Virgin Media O2 and Daisy Group have announced a merger of their direct B2B operations to establish a significant player in the UK’s business communications and IT market. The new entity, featuring annual pro forma revenues of approximately £1.4bn, will be consolidated by Virgin Media O2 with a 70% stake, while Daisy Group will maintain a 30% stake.

Matthew Riley, founder of Daisy Group, will chair the company, with Jo Bertram, managing director of Virgin Media O2 Business, serving as CEO.

The company will aim to address the communications and IT needs of various UK businesses, including small offices, SMEs, large enterprises, and public sector organisations, alongside indirect partners. It will leverage Virgin Media O2’s fibre and mobile infrastructure with Daisy’s IT platforms and customer service to enhance digital capabilities.

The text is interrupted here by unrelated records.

Relaxed structures: NbPd5Zn

One point defect at a time was put into NbPd5Zn: Zn vacancy; Pd-on-Zn antisite; Pd vacancy (11-fold site). The perfect cell has 28 atoms. Its lattice was held, and the atoms relaxed.

NbPd5Zn (P4/mmm), relaxed in r2SCAN+rVV10:
{"group": "P4/mmm", "cell": {"a": 3.966, "c": 6.877}, "sites": [["Nb", "1a", 0, 0, 0], ["Pd", "1c", 0.5, 0.5, 0], ["Pd", "4i", 0, 0.5, 0.274], ["Zn", "1d", 0.5, 0.5, 0.5]]}

A neutral Zn vacancy in NbPd5Zn (P4/mmm), 28-atom cell, relaxed in r2SCAN:
{"group": "I4/mmm", "cell": {"a": 7.961, "c": 13.823}, "sites": [["Nb", "8f", 0.25, 0.25, 0.25], ["Pd", "4d", 0, 0.5, 0.25], ["Pd", "4e", 0, 0, 0.2502], ["Pd", "16n", 0, 0.2449, 0.389], ["Pd", "16n", 0, 0.2506, 0.1134], ["Zn", "2a", 0, 0, 0], ["Zn", "4c", 0, 0.5, 0]]}

A neutral Zn vacancy in NbPd5Zn (P4/mmm), 28-atom cell, relaxed in PBEsol:
{"group": "I4/mmm", "cell": {"a": 7.905, "c": 13.753}, "sites": [["Nb", "8f", 0.25, 0.25, 0.25], ["Pd", "4d", 0, 0.5, 0.25], ["Pd", "4e", 0, 0, 0.2503], ["Pd", "16n", 0, 0.2446, 0.3894], ["Pd", "16n", 0, 0.2506, 0.1134], ["Zn", "2a", 0, 0, 0], ["Zn", "4c", 0, 0.5, 0]]}

A neutral Zn vacancy in NbPd5Zn (P4/mmm), 28-atom cell, relaxed in r2SCAN+rVV10:
{"group": "I4/mmm", "cell": {"a": 7.932, "c": 13.753}, "sites": [["Nb", "8f", 0.25, 0.25, 0.25], ["Pd", "4d", 0, 0.5, 0.25], ["Pd", "4e", 0, 0, 0.2502], ["Pd", "16n", 0, 0.2444, 0.3899], ["Pd", "16n", 0, 0.2506, 0.1129], ["Zn", "2a", 0, 0, 0], ["Zn", "4c", 0, 0.5, 0]]}

A neutral Pd-on-Zn antisite in NbPd5Zn (P4/mmm), 28-atom cell, relaxed in r2SCAN:
{"group": "I4/mmm", "cell": {"a": 7.961, "c": 13.823}, "sites": [["Nb", "8f", 0.25, 0.25, 0.25], ["Pd", "2b", 0, 0, 0.5], ["Pd", "4d", 0, 0.5, 0.25], ["Pd", "4e", 0, 0, 0.2504], ["Pd", "16n", 0, 0.2498, 0.1133], ["Pd", "16n", 0, 0.2538, 0.3836], ["Zn", "2a", 0, 0, 0], ["Zn", "4c", 0, 0.5, 0]]}

A neutral Pd-on-Zn antisite in NbPd5Zn (P4/mmm), 28-atom cell, relaxed in PBEsol:
{"group": "I4/mmm", "cell": {"a": 7.905, "c": 13.753}, "sites": [["Nb", "8f", 0.25, 0.25, 0.25], ["Pd", "2b", 0, 0, 0.5], ["Pd", "4d", 0, 0.5, 0.25], ["Pd", "4e", 0, 0, 0.2503], ["Pd", "16n", 0, 0.2498, 0.1134], ["Pd", "16n", 0, 0.2535, 0.3839], ["Zn", "2a", 0, 0, 0], ["Zn", "4c", 0, 0.5, 0]]}

A neutral Pd-on-Zn antisite in NbPd5Zn (P4/mmm), 28-atom cell, relaxed in r2SCAN+rVV10:
{"group": "I4/mmm", "cell": {"a": 7.932, "c": 13.753}, "sites": [["Nb", "8f", 0.25, 0.25, 0.25], ["Pd", "2b", 0, 0, 0.5], ["Pd", "4d", 0, 0.5, 0.25], ["Pd", "4e", 0, 0, 0.2505], ["Pd", "16n", 0, 0.2497, 0.1129], ["Pd", "16n", 0, 0.2539, 0.3841], ["Zn", "2a", 0, 0, 0], ["Zn", "4c", 0, 0.5, 0]]}

A neutral Pd vacancy (11-fold site) in NbPd5Zn (P4/mmm), 28-atom cell, relaxed in r2SCAN:
27
Lattice="0 7.9608 0 -7.9608 0 0 3.9804 3.9804 6.9117" pbc="T T T"
Nb -3.98 3.968 0.029
Nb -3.98 7.973 0.029
Pd -6.078 1.99 0.051
Pd -1.883 1.99 0.051
Pd -3.98 1.99 1.89
Pd -6.007 3.977 1.884
Pd -1.954 3.977 1.884
Pd -3.98 5.971 1.9
Pd 0 5.971 1.887
Pd -6.007 7.964 1.884
Pd -1.954 7.964 1.884
Zn -1.871 1.99 3.384
Zn 1.871 1.99 3.384
Zn -1.966 5.971 3.464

The new entity will additionally provide a range of services, including cloud-based communication tools, 5G Private Networks, IoT connectivity, and security solutions, alongside AI-powered products like O2 Motion. The offerings will cater to both new and existing customers. Virgin Media O2 will retain ownership of its fixed and mobile wholesale operations, including smart metering and connectivity services for MVNO customers.

“Combining Virgin Media O2 Business with Daisy Group is the perfect pairing and creates a new British business connectivity powerhouse and greater competition in the market,” said Virgin Media O2 CEO Lutz Schüler. “Following completion, the new company will have the scale, talent, focus and infrastructure needed to drive digital transformation and provide business customers with an innovative one-stop shop for all their communications and IT needs. We can’t wait to get started on this next chapter in partnership with Daisy.”

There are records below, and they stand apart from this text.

Relaxed structures: Ge4S7O

In Ge4S7O, every Ge atom was replaced by Si, Ti or Sn. Each began in the structure of Ge4S7O, and the atoms and the lattice relaxed within its symmetry.

Ge4S7O (P1), relaxed in PBEsol (doubtful: the result may have an error that comes from the set-up or the analysis):
12
Lattice="5.7903 0.0703 0.0243 0.0694 5.7725 -0.1443 0.0345 -0.2094 8.0592" pbc="T T T"
S 1.632 1.713 1.94
Ge 2.017 3.921 1.884
S 4.25 4.244 1.95
S 1.356 4.756 3.82
Ge 4.899 4.832 3.969
O 4.461 0.791 4.469
Ge 3.906 1.656 5.912
S 4.303 3.863 5.874
S 1.652 1.551 6.031
S 4.546 1.048 7.942
S 1.393 4.334 7.923
Ge 1.002 0.779 8.009

Ge4S7O (P1), relaxed in HISS (doubtful: the result may have an error that comes from the set-up or the analysis):
12
Lattice="5.8421 0.0653 0.0264 0.0644 5.8182 -0.1494 0.0379 -0.2168 8.1154" pbc="T T T"
S 1.394 4.66 -0.102
S 1.636 1.802 1.898
Ge 1.995 3.991 1.89
S 4.202 4.305 2.001
S 1.282 4.782 3.794
Ge 4.907 4.823 3.992
O 4.476 0.679 4.591
S 4.375 3.795 5.853
Ge 3.969 1.621 5.963
S 1.745 1.547 6.112
S 4.665 1.069 7.963
Ge 1.041 0.817 8.056

Si4S7O (P1), relaxed in PBEsol (doubtful: the result may have an error that comes from the set-up or the analysis):
12
Lattice="5.6461 0.0695 0.0205 0.0684 5.6609 -0.1528 0.0295 -0.2229 7.8386" pbc="T T T"
S 1.346 4.543 -0.117
S 1.587 1.766 1.831
Si 1.933 3.888 1.814
S 4.071 4.208 1.917
S 1.245 4.659 3.66
Si 4.74 4.72 3.849
O 4.306 0.604 4.485
S 4.236 3.645 5.616
Si 3.838 1.546 5.736
S 1.679 1.519 5.901
S 4.498 1.052 7.689
Si 1 0.783 7.775

Si4S7O (P1), relaxed in r2SCAN (doubtful: the result may have an error that comes from the set-up or the analysis):
12
Lattice="5.7209 0.0719 0.0215 0.0711 5.7143 -0.1617 0.0312 -0.236 7.8866" pbc="T T T"
S 1.374 4.624 -0.096
S 1.605 1.82 1.816
Si 1.944 3.94 1.824
S 4.074 4.271 1.948
S 1.21 4.692 3.654
Si 4.788 4.748 3.868
O 4.358 0.56 4.547
S 4.296 3.629 5.605
Si 3.907 1.533 5.769
S 1.755 1.507 5.958
S 4.612 1.067 7.71
Si 1.032 0.793 7.819

Si4S7O (P1), relaxed in HISS (doubtful: the result may have an error that comes from the set-up or the analysis):
12
Lattice="5.6923 0.0646 0.0246 0.0636 5.6888 -0.1647 0.0357 -0.2392 7.8872" pbc="T T T"
S 1.369 4.616 -0.09
S 1.593 1.824 1.798
Si 1.924 3.93 1.817
S 4.039 4.251 1.96
S 1.188 4.682 3.629
Si 4.753 4.709 3.87
O 4.329 0.523 4.575
S 4.294 3.584 5.595
Si 3.892 1.508 5.776
S 1.756 1.493 5.972
S 4.598 1.054 7.706
Si 1.031 0.791 7.819

Sn4S7O (P1), relaxed in PBEsol (doubtful: the result may have an error that comes from the set-up or the analysis):
12
Lattice="6.031 0.0441 0.0205 0.0436 6.011 -0.1459 0.0291 -0.2047 8.6959" pbc="T T T"
Sn 2.135 4.023 2.029
S 1.707 1.636 2.111
S 4.549 4.364 2.081
S 1.534 4.93 4.166
Sn 5.138 5.071 4.282
O 4.674 0.97 4.775
S 1.566 1.55 6.442
Sn 3.989 1.818 6.405
S 4.424 4.194 6.399
S 1.405 4.381 8.523
Sn 0.964 0.766 8.636
S 4.581 1.092 8.618

Sn4S7O (P1), relaxed in r2SCAN (doubtful: the result may have an error that comes from the set-up or the analysis):
12
Lattice="6.1572 0.0648 0.0212 0.0641 6.14 -0.1393 0.0298 -0.1986 8.7317" pbc="T T T"
Sn 2.168 4.151 2.046
S 1.732 1.768 2.104
S 4.578 4.484 2.114
S 1.501 5.028 4.169
Sn 5.236 5.158 4.302
O 4.754 0.908 4.84
Sn 4.102 1.836 6.427
S 4.547 4.205 6.387
S 1.679 1.631 6.502
S 4.762 1.139 8.626
S 1.475 4.589 8.59
Sn 1.018 0.842 8.672

Sn4S7O (P1), relaxed in HISS (doubtful: the result may have an error that comes from the set-up or the analysis):
12
Lattice="6.1642 0.0522 0.0269 0.0513 6.1637 -0.152 0.0387 -0.2186 8.705" pbc="T T T"
Sn 2.144 4.19 2.019
S 1.732 1.83 2.062
S 4.529 4.5 2.114
S 1.448 5.073 4.099
Sn 5.22 5.122 4.278
O 4.739 0.8 4.893
S 4.579 4.128 6.329
Sn 4.127 1.793 6.423
S 1.731 1.63 6.519
Sn 1.038 0.842 8.646
S 4.815 1.108 8.586
S 1.481 4.64 8.569

Si4S7O (P1), held on the lattice of Ge4S7O, relaxed in PBEsol (doubtful: the result may have an error that comes from the set-up or the analysis):
12
Lattice="5.7905 0.0702 0.0242 0.0692 5.7725 -0.1441 0.0344 -0.2092 8.059" pbc="T T T"
S 1.407 4.699 -0.069
S 1.633 1.868 1.82
Si 1.931 4.01 1.874
S 4.071 4.365 2.039
S 1.177 4.784 3.701
Si 4.812 4.78 3.978
O 4.4 0.53 4.694
S 4.397 3.629 5.732
Si 3.975 1.528 5.919
S 1.809 1.54 6.114
S 4.701 1.111 7.875
Si 1.068 0.852 7.988

Si4S7O (P1), held on the lattice of Ge4S7O, relaxed in r2SCAN (doubtful: the result may have an error that comes from the set-up or the analysis):
12
Lattice="5.865 0.0752 0.023 0.0744 5.8358 -0.1457 0.0328 -0.2119 8.1307" pbc="T T T"
S 1.438 4.793 -0.038
S 1.649 1.932 1.808
Si 1.939 4.074 1.897
S 4.072 4.444 2.091
S 1.14 4.829 3.709
Si 4.856 4.826 4.016
O 4.45 0.491 4.772
S 4.458 3.624 5.734
Si 4.046 1.523 5.966
S 1.884 1.532 6.19
S 4.815 1.143 7.911
Si 1.102 0.877 8.057

Si4S7O (P1), held on the lattice of Ge4S7O, relaxed in HISS (doubtful: the result may have an error that comes from the set-up or the analysis):
12
Lattice="5.842 0.065 0.0265 0.0641 5.8189 -0.1495 0.038 -0.217 8.113" pbc="T T T"
S 1.437 4.799 -0.038
S 1.631 1.946 1.79
Si 1.914 4.072 1.884
S 4.031 4.424 2.096
S 1.107 4.835 3.671
Si 4.821 4.786 4.008
O 4.419 0.442 4.793
S 4.484 3.566 5.709
Si 4.036 1.491 5.959
S 1.891 1.528 6.192
S 4.808 1.127 7.892
Si 1.103 0.877 8.04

Merger anticipates £1.4bn in annual revenues

Financial projections for the full year 2024 indicate pro forma revenues of around £1.4bn, with adjusted EBITDA at £150m and adjusted EBITDA less capex at £100m. The merger is anticipated to generate approximately £600m in operational synergies, primarily through cost savings, translating to a pre-tax annual run-rate of about £70m by 2030.

The transaction structure involves a secured intercompany loan of around £425m from Virgin Media O2 and approximately £835m of debt from Daisy Group. Virgin Media O2 plans to secure additional financing to repay existing Daisy facilities through a second secured intercompany loan. The merger is expected to finalise in early H2 2025, pending regulatory approvals, with further announcements regarding directors and management to follow.

“This transformational transaction will revolutionise the telecommunications and IT landscape and create the most comprehensive offering for businesses of all sizes across the UK,” said Riley. “Our new entity, which brings together two highly successful companies, will deliver a comprehensive solution for the fast-changing needs of UK organisations supported by specialist teams that have a relentless focus on customer service.”